Skip to main content

AirFlow Cron Management UI

1. Comprehensive Guide: Setting Up Apache Airflow on Ubuntu 24.04

This guide provides a full, step-by-step process for installing and configuring a stable Apache Airflow instance on an Ubuntu 24.04 AWS EC2 server. It uses a locally installed PostgreSQL database for the metadata backend and includes common troubleshooting solutions and best practices for a robust setup.

2. Prerequisites

  • An AWS account.
  • A terminal or SSH client to connect to the EC2 instance.
  • An SSH key pair configured in your AWS account.

3. Step 1: Launch and Configure AWS EC2 Instance

  1. Launch Instance: Navigate to the AWS EC2 console and launch a new instance.
  2. AMI: Select Ubuntu Server 24.04 LTS.
  3. Instance Type: Choose an instance with at least 4 GB of RAM. A t3.medium or larger is highly recommended.

#####

## Assignment
According to the Apache Airflow setup guide, what is the minimum amount of RAM the chosen instance should have?

## Stored data
#####

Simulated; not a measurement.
{"formula": "C12H22Cl2MgN10O6", "space_group": "P-1", "property": "electric field gradients and quadrupole couplings", "method": {"name": "r²SCAN+rVV10", "program": "dft", "known_error": "In our tests on 74 crystals, 83 quadrupole couplings of various elements lay typically 10% from the measured ones, and within 25% four times in five, though small ones can be far off."}, "notes": ["The gradients are for atoms at rest. Vzz is the tensor's principal value of largest size. A coupling is the size of eQVzz/h, for the isotope's tabulated quadrupole moment Q (Stone, IAEA, INDC(NDS)-0833, 2021). A site's number counts its element's sites in the structure's order.", "Our tests had no ²H, and no ¹⁴N in a molecule. Where water or a CH₃, NH₃ or NH₄ group turns, a measured coupling is an average, and can be far smaller.", "The remaining notes are on the crystal's structure and ground state.", "In a crystal of molecules, the gap in r²SCAN+rVV10 was typically 35 to 45% narrower than by G₀W₀ in our tests."], "caution": "Some of these results are doubtful; see the notes after them.", "structure": {"cell": {"a": 7.041, "b": 8.486, "c": 9.365, "alpha": 92.97, "beta": 90.9, "gamma": 110.11}, "sites": [["Mg", "1a", 0, 0, 0], ["C", "2i", 0.188, 0.47, 0.3179], ["C", "2i", 0.2314, 0.5002, 0.4631], ["C", "2i", 0.3392, 0.0893, 0.5339], ["C", "2i", 0.3869, 0.6442, 0.5131], ["C", "2i", 0.4523, 0.72, 0.2718], ["C", "2i", 0.5, 0.2429, 0.5831], ["O", "2i", 0.0626, 0.1883, 0.8596], ["O", "2i", 0.2126, 0.9208, 0.9004], ["O", "2i", 0.2313, 0.1661, 0.1363], ["N", "2i", 0.108, 0.8498, 0.533], ["N", "2i", 0.1261, 0.8987, 0.4019], ["N", "2i", 0.2411, 0.967, 0.6182], ["N", "2i", 0.2708, 0.049, 0.3984], ["N", "2i", 0.3, 0.5802, 0.228], ["H", "2i", 0.004, 0.1722, 0.7606], ["H", "2i", 0.0691, 0.3609, 0.2707], ["H", "2i", 0.1306, 0.3087, 0.8802], ["H", "2i", 0.1416, 0.4105, 0.5347], ["H", "2i", 0.2288, 0.9362, 0.796], ["H", "2i", 0.2335, 0.8153, 0.9164], ["H", "2i", 0.258, 0.1318, 0.232], ["H", "2i", 0.2737, 0.5581, 0.1176], ["H", "2i", 0.3642, 0.2276, 0.1017], ["H", "2i", 0.4191, 0.6698, 0.6273], ["H", "2i", 0.468, 0.2011, 0.811], ["Cl", "2i", 0.2992, 0.5796, 0.8988]], "relaxed_in": "r²SCAN+rVV10", "starting_structure": "a measured one from the Crystallography Open Database"}, "values": {"sites": {"Mg": {"Vzz_1e21_V_per_m2": 0.71, "asymmetry": 0.77, "isotope": "25Mg", "quadrupole_coupling_size_MHz": 3.43, "highest_NQR_line_MHz": 0.943}, "C1": {"Vzz_1e21_V_per_m2": -3.63, "asymmetry": 0.74}, "C2": {"Vzz_1e21_V_per_m2": 3.27, "asymmetry": 0.22}, "C3": {"Vzz_1e21_V_per_m2": -1.13, "asymmetry": 0.86}, "C4": {"Vzz_1e21_V_per_m2": 4.28, "asymmetry": 0.15}, "C5": {"Vzz_1e21_V_per_m2": -3.16, "asymmetry": 0.83}, "C6": {"Vzz_1e21_V_per_m2": 2.44, "asymmetry": 0.35}, "O1": {"Vzz_1e21_V_per_m2": -13.7, "asymmetry": 0.75, "isotope": "17O", "quadrupole_coupling_size_MHz": 8.5, "highest_NQR_line_MHz": 2.34}, "O2": {"Vzz_1e21_V_per_m2": -12.9, "asymmetry": 0.81, "isotope": "17O", "quadrupole_coupling_size_MHz": 8.01, "highest_NQR_line_MHz": 2.18}, "O3": {"Vzz_1e21_V_per_m2": -14.1, "asymmetry": 0.76, "isotope": "17O", "quadrupole_coupling_size_MHz": 8.71, "highest_NQR_line_MHz": 2.4}, "N1": {"Vzz_1e21_V_per_m2": -9.24, "asymmetry": 0.44, "isotope": "14N", "quadrupole_coupling_size_MHz": 4.57, "highest_NQR_line_MHz": 3.93}, "N2": {"Vzz_1e21_V_per_m2": -7.99, "asymmetry": 0.67, "isotope": "14N", "quadrupole_coupling_size_MHz": 3.95, "highest_NQR_line_MHz": 3.62}, "N3": {"Vzz_1e21_V_per_m2": -7.62, "asymmetry": 0.5, "isotope": "14N", "quadrupole_coupling_size_MHz": 3.77, "highest_NQR_line_MHz": 3.3}, "N4": {"Vzz_1e21_V_per_m2": -7.61, "asymmetry": 0.52, "isotope": "14N", "quadrupole_coupling_size_MHz": 3.76, "highest_NQR_line_MHz": 3.31}, "N5": {"Vzz_1e21_V_per_m2": 1.87, "asymmetry": 0.39, "isotope": "14N", "quadrupole_coupling_size_MHz": 0.924, "highest_NQR_line_MHz": 0.783}, "H1": {"Vzz_1e21_V_per_m2": 2.89, "asymmetry": 0.18, "isotope": "2H", "quadrupole_coupling_size_MHz": 0.2, "highest_NQR_line_MHz": 0.159}, "H2": {"Vzz_1e21_V_per_m2": 2.81, "asymmetry": 0.07, "isotope": "2H", "quadrupole_coupling_size_MHz": 0.194, "highest_NQR_line_MHz": 0.149}, "H3": {"Vzz_1e21_V_per_m2": 3.71, "asymmetry": 0.13, "isotope": "2H", "quadrupole_coupling_size_MHz": 0.257, "highest_NQR_line_MHz": 0.201}, "H4": {"Vzz_1e21_V_per_m2": 2.87, "asymmetry": 0.02, "isotope": "2H", "quadrupole_coupling_size_MHz": 0.199, "highest_NQR_line_MHz": 0.15}, "H5": {"Vzz_1e21_V_per_m2": 2.76, "asymmetry": 0.15, "isotope": "2H", "quadrupole_coupling_size_MHz": 0.191, "highest_NQR_line_MHz": 0.15}, "H6": {"Vzz_1e21_V_per_m2": 3.79, "asymmetry": 0.11, "isotope": "2H", "quadrupole_coupling_size_MHz": 0.262, "highest_NQR_line_MHz": 0.204}, "H7": {"Vzz_1e21_V_per_m2": 2.93, "asymmetry": 0.17, "isotope": "2H", "quadrupole_coupling_size_MHz": 0.202, "highest_NQR_line_MHz": 0.16}, "H8": {"Vzz_1e21_V_per_m2": 2.43, "asymmetry": 0.16, "isotope": "2H", "quadrupole_coupling_size_MHz": 0.168, "highest_NQR_line_MHz": 0.133}, "H9": {"Vzz_1e21_V_per_m2": 3.92, "asymmetry": 0.12, "isotope": "2H", "quadrupole_coupling_size_MHz": 0.271, "highest_NQR_line_MHz": 0.211}, "H10": {"Vzz_1e21_V_per_m2": 2.73, "asymmetry": 0.03, "isotope": "2H", "quadrupole_coupling_size_MHz": 0.189, "highest_NQR_line_MHz": 0.143}, "H11": {"Vzz_1e21_V_per_m2": 2.73, "asymmetry": 0.09, "isotope": "2H", "quadrupole_coupling_size_MHz": 0.189, "highest_NQR_line_MHz": 0.146}, "Cl": {"Vzz_1e21_V_per_m2": -2.48, "asymmetry": 0.48, "Vzz_axis": "at 83° to the line to its nearest atom, an H", "isotope": "35Cl", "quadrupole_coupling_size_MHz": 4.9, "highest_NQR_line_MHz": 2.54}}}, "ground_state": {"method": "r²SCAN+rVV10", "program": "dft", "energy_above_hull_meV_per_atom": 200, "magnetic_order": "none"}, "notes_on_the_results": {"notes": ["By Löwdin's projections, Cl's p orbital along the axis of Vzz holds 1.93 electrons, and the two across it 1.87 each on average. These counts move charge from anions to cations, so they compare only between sites with like neighbours, and to about 0.03 electron. In our tests an imbalance of under 0.2 electron followed the gradient poorly.", "Where the asymmetry is near 1, Vzz's sign and axis say little.", "The remaining notes are on the crystal's structure and ground state.", "The crystal's relaxation moved far from the starting structure.", "Its volume ends 6% smaller than in the measured structure from which it began. The calculation leaves out thermal and zero-point expansion."]}, "run_times": {"this_property": ["r²SCAN+rVV10 single point with electric field gradients (53 atoms, 80 k-points): 24 s on 16 vCPUs (AMD EPYC).", "r²SCAN+rVV10 single point (53 atoms, 80 k-points): 43 s on 16 vCPUs (Intel Xeon).", "Together these used 18 vCPU-minutes."]}}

#####

## Written response
4 GB